> TASK TO COMPLETE
Search the listing for the word "position" and return each line that contains it.

::: RECORDS TO PROCESS

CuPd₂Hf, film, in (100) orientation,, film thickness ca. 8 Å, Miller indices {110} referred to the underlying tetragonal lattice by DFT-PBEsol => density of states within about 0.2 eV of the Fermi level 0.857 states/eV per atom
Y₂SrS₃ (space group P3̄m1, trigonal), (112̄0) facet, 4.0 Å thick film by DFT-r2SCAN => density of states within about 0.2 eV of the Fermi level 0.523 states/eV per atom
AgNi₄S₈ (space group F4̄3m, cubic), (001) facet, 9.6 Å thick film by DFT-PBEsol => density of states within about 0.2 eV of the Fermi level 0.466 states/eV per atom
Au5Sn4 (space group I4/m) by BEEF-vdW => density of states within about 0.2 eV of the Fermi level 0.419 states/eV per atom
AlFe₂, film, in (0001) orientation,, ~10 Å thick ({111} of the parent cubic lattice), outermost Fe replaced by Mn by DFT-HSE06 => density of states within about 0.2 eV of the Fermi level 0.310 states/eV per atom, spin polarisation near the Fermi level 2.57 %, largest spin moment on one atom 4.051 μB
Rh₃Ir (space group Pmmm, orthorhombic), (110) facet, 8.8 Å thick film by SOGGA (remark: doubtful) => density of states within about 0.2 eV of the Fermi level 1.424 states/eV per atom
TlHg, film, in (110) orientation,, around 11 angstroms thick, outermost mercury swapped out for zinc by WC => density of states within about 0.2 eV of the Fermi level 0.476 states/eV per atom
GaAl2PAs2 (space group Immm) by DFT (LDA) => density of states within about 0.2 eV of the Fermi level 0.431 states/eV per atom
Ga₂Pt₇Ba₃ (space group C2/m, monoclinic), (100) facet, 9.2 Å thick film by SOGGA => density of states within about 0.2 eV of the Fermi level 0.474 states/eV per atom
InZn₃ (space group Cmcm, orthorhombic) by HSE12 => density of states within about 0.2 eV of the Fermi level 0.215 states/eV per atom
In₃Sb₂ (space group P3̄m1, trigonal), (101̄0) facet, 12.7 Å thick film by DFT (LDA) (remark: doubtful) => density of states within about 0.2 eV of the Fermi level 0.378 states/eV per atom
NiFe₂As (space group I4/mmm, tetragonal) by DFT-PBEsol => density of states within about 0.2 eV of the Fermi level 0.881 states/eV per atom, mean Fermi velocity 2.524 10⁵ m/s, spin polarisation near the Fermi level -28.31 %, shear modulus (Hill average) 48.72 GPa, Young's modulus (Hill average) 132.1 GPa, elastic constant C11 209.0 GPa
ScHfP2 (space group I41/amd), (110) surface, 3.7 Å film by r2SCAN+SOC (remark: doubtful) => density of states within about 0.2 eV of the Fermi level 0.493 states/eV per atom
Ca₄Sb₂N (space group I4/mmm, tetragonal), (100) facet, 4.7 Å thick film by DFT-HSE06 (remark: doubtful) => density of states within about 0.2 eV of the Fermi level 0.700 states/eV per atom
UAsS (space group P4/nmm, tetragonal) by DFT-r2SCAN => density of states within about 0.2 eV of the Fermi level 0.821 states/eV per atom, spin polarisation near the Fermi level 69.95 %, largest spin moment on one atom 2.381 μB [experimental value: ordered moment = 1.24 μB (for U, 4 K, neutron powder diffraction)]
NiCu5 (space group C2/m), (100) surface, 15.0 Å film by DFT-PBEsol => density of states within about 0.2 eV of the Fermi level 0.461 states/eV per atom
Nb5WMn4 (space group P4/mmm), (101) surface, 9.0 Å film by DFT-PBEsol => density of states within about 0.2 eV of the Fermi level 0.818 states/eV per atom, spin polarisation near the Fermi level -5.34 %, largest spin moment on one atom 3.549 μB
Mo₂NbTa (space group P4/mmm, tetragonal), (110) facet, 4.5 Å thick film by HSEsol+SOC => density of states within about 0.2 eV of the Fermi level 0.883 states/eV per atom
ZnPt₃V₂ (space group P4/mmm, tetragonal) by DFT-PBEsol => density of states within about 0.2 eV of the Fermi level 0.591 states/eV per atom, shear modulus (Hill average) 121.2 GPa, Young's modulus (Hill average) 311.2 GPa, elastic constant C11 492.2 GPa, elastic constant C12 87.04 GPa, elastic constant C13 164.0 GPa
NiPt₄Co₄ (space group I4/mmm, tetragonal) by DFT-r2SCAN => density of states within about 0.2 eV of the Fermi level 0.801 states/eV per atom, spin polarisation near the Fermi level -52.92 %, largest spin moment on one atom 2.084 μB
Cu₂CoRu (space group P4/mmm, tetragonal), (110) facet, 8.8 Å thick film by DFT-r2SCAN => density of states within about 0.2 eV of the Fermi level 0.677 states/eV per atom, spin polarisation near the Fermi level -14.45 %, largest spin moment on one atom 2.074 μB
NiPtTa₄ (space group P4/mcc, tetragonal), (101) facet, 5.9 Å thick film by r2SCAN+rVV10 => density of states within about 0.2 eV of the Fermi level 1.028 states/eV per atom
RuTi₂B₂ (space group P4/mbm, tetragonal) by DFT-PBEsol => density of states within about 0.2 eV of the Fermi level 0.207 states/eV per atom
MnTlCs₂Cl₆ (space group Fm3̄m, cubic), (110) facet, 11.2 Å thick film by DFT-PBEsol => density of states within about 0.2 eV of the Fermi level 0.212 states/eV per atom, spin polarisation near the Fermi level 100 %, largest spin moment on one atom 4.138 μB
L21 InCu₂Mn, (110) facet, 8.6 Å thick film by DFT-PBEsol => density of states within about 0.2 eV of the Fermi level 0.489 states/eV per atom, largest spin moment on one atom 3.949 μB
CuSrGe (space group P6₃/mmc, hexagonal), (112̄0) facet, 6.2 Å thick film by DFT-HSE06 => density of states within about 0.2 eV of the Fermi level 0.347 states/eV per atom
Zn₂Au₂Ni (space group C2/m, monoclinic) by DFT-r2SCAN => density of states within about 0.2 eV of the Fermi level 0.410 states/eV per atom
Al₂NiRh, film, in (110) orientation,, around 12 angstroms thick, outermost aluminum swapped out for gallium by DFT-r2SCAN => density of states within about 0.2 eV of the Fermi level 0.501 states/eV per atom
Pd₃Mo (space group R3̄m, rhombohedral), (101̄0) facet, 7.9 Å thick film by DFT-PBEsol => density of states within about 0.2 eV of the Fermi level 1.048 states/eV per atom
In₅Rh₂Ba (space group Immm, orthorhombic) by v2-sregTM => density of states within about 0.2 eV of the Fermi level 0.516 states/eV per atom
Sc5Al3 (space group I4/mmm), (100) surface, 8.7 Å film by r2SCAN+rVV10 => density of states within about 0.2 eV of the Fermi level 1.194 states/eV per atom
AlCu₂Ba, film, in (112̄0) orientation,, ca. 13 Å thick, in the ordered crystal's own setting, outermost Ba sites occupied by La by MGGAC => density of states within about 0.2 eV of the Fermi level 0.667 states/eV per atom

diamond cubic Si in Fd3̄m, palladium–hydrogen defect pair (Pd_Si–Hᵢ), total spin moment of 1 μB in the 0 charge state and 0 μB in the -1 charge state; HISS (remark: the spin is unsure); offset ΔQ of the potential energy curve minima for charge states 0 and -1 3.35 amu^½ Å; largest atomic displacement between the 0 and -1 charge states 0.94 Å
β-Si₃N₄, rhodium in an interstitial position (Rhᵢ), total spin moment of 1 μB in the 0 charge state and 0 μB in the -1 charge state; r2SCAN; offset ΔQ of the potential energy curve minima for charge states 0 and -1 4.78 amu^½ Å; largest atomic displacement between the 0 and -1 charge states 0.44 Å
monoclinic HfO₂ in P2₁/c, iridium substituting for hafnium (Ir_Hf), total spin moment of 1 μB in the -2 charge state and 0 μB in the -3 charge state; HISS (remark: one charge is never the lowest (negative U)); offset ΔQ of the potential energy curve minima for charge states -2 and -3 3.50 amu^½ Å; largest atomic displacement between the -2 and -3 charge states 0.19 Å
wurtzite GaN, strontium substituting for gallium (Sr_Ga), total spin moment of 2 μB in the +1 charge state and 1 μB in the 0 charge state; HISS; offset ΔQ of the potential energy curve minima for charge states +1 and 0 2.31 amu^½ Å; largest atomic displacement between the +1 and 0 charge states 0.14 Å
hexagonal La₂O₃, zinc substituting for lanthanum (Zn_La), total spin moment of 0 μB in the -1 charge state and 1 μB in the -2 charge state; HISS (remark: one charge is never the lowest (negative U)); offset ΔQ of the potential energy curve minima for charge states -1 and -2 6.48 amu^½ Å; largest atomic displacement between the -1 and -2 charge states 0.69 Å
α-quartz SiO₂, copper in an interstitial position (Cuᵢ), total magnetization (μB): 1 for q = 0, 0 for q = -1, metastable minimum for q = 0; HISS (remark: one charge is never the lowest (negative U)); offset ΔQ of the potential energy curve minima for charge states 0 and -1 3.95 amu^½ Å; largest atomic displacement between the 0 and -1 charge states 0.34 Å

::::::

> SOLUTION FOR THIS PROBLEM
β-Si₃N₄, rhodium in an interstitial position (Rhᵢ), total spin moment of 1 μB in the 0 charge state and 0 μB in the -1 charge state; r2SCAN; offset ΔQ of the potential energy curve minima for charge states 0 and -1 4.78 amu^½ Å; largest atomic displacement between the 0 and -1 charge states 0.44 Å
α-quartz SiO₂, copper in an interstitial position (Cuᵢ), total magnetization (μB): 1 for q = 0, 0 for q = -1, metastable minimum for q = 0; HISS (remark: one charge is never the lowest (negative U)); offset ΔQ of the potential energy curve minima for charge states 0 and -1 3.95 amu^½ Å; largest atomic displacement between the 0 and -1 charge states 0.34 Å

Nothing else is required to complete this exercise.